First of all, props to you for choosing Hermione as a main character. I personally think she must be one of the hardest characters to properly portray in fan fictions, since she has such a defined personality and is a very supportive and rational character. That being said I think you've done her justice here! It makes sense that after the pressure of finding the Horcruxes and the Battle, she would go off the rails a little. You did a good job of "showing," not "telling" details about her character, such as the fact that she was studying long into the night, which is of course the embodiment of the Hermione we all know and love! :)

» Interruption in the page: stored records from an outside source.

formula; symmetry; case; theory; remark; result
CrPd5Au2; I4/mmm; -; ML-r²SCAN; -; formation energy per atom -0.12 eV/atom
Li4Ac8FeRu3O24; Cm; -; ML-r²SCAN+U; -; rigidity modulus 60 GPa
NaAt; Fm-3m; temperature: 300; ML-r²SCAN+rVV10; -; isotopically pure average lattice thermal conductivity at 300 K (r2SCAN, BTE) 1.60 W m-1 K-1
PbTiO3/Ba0.5Sr0.5Sn0.5Ti0.5O3 heterostructure, (001) orientation, at the in-plane lattice constant of GdScO3; -; -; an ML model of a dielectric-dependent hybrid + spin-orbit coupling; this method failed a lab check; VBM of the first layer relative to the second layer 1.43 eV
CsLaMo2O8; Pbcn; (010)-oriented surface; ML-r²SCAN; -; surface energy σ 0.22 J/m²
Si0.84375Ge0.15625/Sn heterostructure, (001) orientation, at the in-plane lattice constant of Si0.75Ge0.25; -; -; ML-HSE06 + spin-orbit coupling; this method failed a lab check; CBM of the second layer relative to the first layer 0.21 eV
interface between Zr2Rh and H-terminated diamond(111); -; -; ML-r²SCAN; -; interface energy per unit area 0.66 J/m²
double-layer TeMoS4; -; -; ML-r²SCAN+rVV10; this method failed a lab check; separation work 0.311 J/m²
CoAl(110) deposited on Ta2O5(110) (B-type pentoxide type); -; -; ML-r²SCAN+rVV10 with HSE06 band edges; -; electron Schottky barrier 1.48 eV
ZrTiNi2; Pmma; -; ML-r²SCAN; -; plasma frequency ωp 3.32 eV
Hf-Sr-Lu-O glass (cation ratio Hf:Sr:Lu = 82:10:8); -; -; ML-r²SCAN with HSE06's shift; "a learned potential made the glass; this method failed a lab check"; predicted Tauc gap 5.51 eV
a-ZrO2 with an Al3Pd overlayer; -; -; ML-r²SCAN; "a learned potential made the glass; this method failed a lab check"; effective work function 3.62 eV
# Surrogate-model predictions for real and hypothetical materials

ML-r2SCAN on a learned potential's paths predicts that Be migration by the interstitial mechanism in BeTe (space group F-43m) (charge: 2, path: the easiest) has a diffusion barrier of 0.30 eV.
ML-r2SCAN on a learned potential's paths predicts that hydrogen vacancy (V_H) diffusion in cubic H31C34Cl7O5 (space group #216) (ion charge: 2, path: the easiest) has a diffusion barrier of 0.79 eV.
ML-r2SCAN on a learned potential's paths predicts that interstitial magnesium (Mg_i) diffusion in hexagonal Ge3HfMgO9 (space group #188) (ion charge: 2, path: the easiest) has a diffusion barrier of 1.62 eV.
ML-r2SCAN on a learned potential's paths gives interstitial copper (Cu_i) diffusion in orthorhombic As2Cr2Cu (space group #63) (path: the easiest) a diffusion barrier of 0.31 eV.
ML-r2SCAN on a learned potential's paths predicts that interstitial copper (Cu_i) diffusion in cubic Cu7W (space group #225) (path: the easiest) has a diffusion barrier of 0.15 eV.
ML-r2SCAN on a learned potential's paths gives interstitial manganese (Mn_i) diffusion in tetragonal Mn4ScY3 (space group #123) (path: the easiest) a diffusion barrier of 0.54 eV.
ML-r2SCAN on a learned potential's paths gives Zn migration by the vacancy mechanism in HgZn2O3 (space group R-3m) (charge: 2, path: the easiest) a diffusion barrier of 0.81 eV.
ML-r2SCAN on a learned potential's paths gives interstitial silicon (Si_i) diffusion in orthorhombic Ca3Si5 (space group #63) (path: the easiest) a diffusion barrier of 0.71 eV.
ML-HSE06 on a learned potential's paths predicts that zinc vacancy (V_Zn) diffusion in tetragonal MgSe5Zn4 (space group #119) (ion charge: 2, path: the easiest) has a diffusion barrier of 1.13 eV.
ML-r2SCAN on a learned potential's paths gives tin vacancy (V_Sn) diffusion in monoclinic Ge2O6Sn (space group #15) (ion charge: 2, path: the easiest) a diffusion barrier of 2.12 eV.
ML-r2SCAN on a learned potential's paths predicts that interstitial sulfur (S_i) diffusion in orthorhombic As16S17 (space group #17) (ion charge: 2, path: the easiest) has a diffusion barrier of 0.67 eV.
ML-r2SCAN on a learned potential's paths gives Mn migration by the vacancy mechanism in Mn2CuPd (space group Imm2) (path: the easiest) a diffusion barrier of 0.85 eV.
ML-HSE06 on a learned potential's paths predicts that interstitial aluminum (Al_i) diffusion in trigonal Al2Cd2Te5 (space group #164) (ion charge: 1, path: the easiest) has a diffusion barrier of 0.70 eV.
ML-HSE06 on a learned potential's paths predicts that interstitial magnesium (Mg_i) diffusion in orthorhombic Mg2S3Zn (space group #43) (ion charge: 2, path: the easiest) has a diffusion barrier of 0.80 eV.
ML-r2SCAN+U on a learned potential's paths predicts that interstitial barium (Ba_i) diffusion in tetragonal Ba2LiO4Sc (space group #123) (ion charge: 1, path: the easiest) has a diffusion barrier of 0.53 eV.
ML-r2SCAN on a learned potential's paths gives oxygen vacancy (V_O) diffusion in rhombohedral Ba3O6Rh (space group #148) (ion charge: -2, path: the easiest) a diffusion barrier of 1.02 eV.
ML-r2SCAN on a learned potential's paths gives In migration by the vacancy mechanism in IrIn3 (space group Pm-3m) (path: the easiest) a diffusion barrier of 0.68 eV.
ML-r2SCAN on a learned potential's paths gives oxygen vacancy (V_O) diffusion in monoclinic O4TiZr (space group #4) (ion charge: -2, path: the easiest) a diffusion barrier of 0.67 eV.
ML-r2SCAN on a learned potential's paths predicts that O migration by the vacancy mechanism in Na2Os2O7 (space group Imma) (path: the easiest) has a diffusion barrier of 0.98 eV.
ML-r2SCAN on a learned potential's paths predicts that interstitial gallium (Ga_i) diffusion in cubic As7Ga8Sb (space group #216) (ion charge: 3, path: the easiest) has a diffusion barrier of 0.76 eV.
ML-r2SCAN on a learned potential's paths gives manganese vacancy (V_Mn) diffusion in hexagonal Fe3Mn4 (space group #191) (path: the easiest) a diffusion barrier of 0.82 eV.
ML-HSE06 on a learned potential's paths gives interstitial sulfur (S_i) diffusion in monoclinic Mn2S4Ti (space group #12) (path: the easiest) a diffusion barrier of 0.44 eV.
ML-HSE06 on a learned potential's paths predicts that silver vacancy (V_Ag) diffusion in monoclinic Ag2AlCd4GaSe8 (space group #11) (ion charge: 1, path: the easiest) has a diffusion barrier of 0.83 eV.
ML-r2SCAN+rVV10 on a learned potential's paths gives interstitial strontium (Sr_i) diffusion in inverse perovskite GeOSr3 (space group #62) (ion charge: 2, path: the easiest) a diffusion barrier of 0.16 eV.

The description of Hermione's dream was really beautifully written, and I'm wondering what exactly it means. Who were the bodies in the house? What is the significance of the nightmares? These images, and the suspenseful exit at the end of the chapter, have made me very curious as to what Hermione is up to. You did a good job of creating mystery! I think the genre of Angst fits very well too, and I feel that this story will have a lot to do with the inner battles and memories inside Hermione's head. I'm looking forward to more dream sequences like the one at the beginning!

I also really liked the training camp setting you've established here. It reminded me a bit of boot camp for the military, which I guess Aurors kind of are for the wizarding world. I would have liked a bit more description about what exactly the final test consisted of, however. Even a few lines, i.e. "They had faced down a Dementor and captured a hormonal Mandrake, then been forced to duel a cloaked stranger, blah blah..." The detail and setting is very good, but adding more sensory depictions and precise details would really bring it to life. :) For example:

"I know," Harry took off his glasses and rubbed his green eyes. His mind was strained, but he gave his bushy-haired friend a reassuring smile. "Let's take it one day at a time, you might be feeling differently by this time tomorrow." He gave Hermione an awkward pat on the back.

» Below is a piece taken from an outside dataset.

Machine-learning estimates for possibly hypothetical materials (not first-principles results)

* Cl3GaO6 [Ia-3]: ML-r2SCAN meta-GGA formation energy -0.28 eV/atom
* amorphous SiO2–ZrO2–La2O3 (56.2 mol% SiO2, 39.6 mol% ZrO2, 4.2 mol% La2O3): ML-r²SCAN+rVV10 (remark: a learned potential made the glass) density 3.78 g/cm³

That was just a quick example of what I meant haha, but I think by adding a few more physical interactions and describing their physical appearances, it will help readers to imagine the scene even more fully. :)

Hopefully you enjoyed this review and it was at least a little helpful!!! Keep up the good writing, and feel free to re-request :)

Author's Response: Thank you so much. You have written such a lovely review and it has encouraged me to hurry up and start writing the next chapter.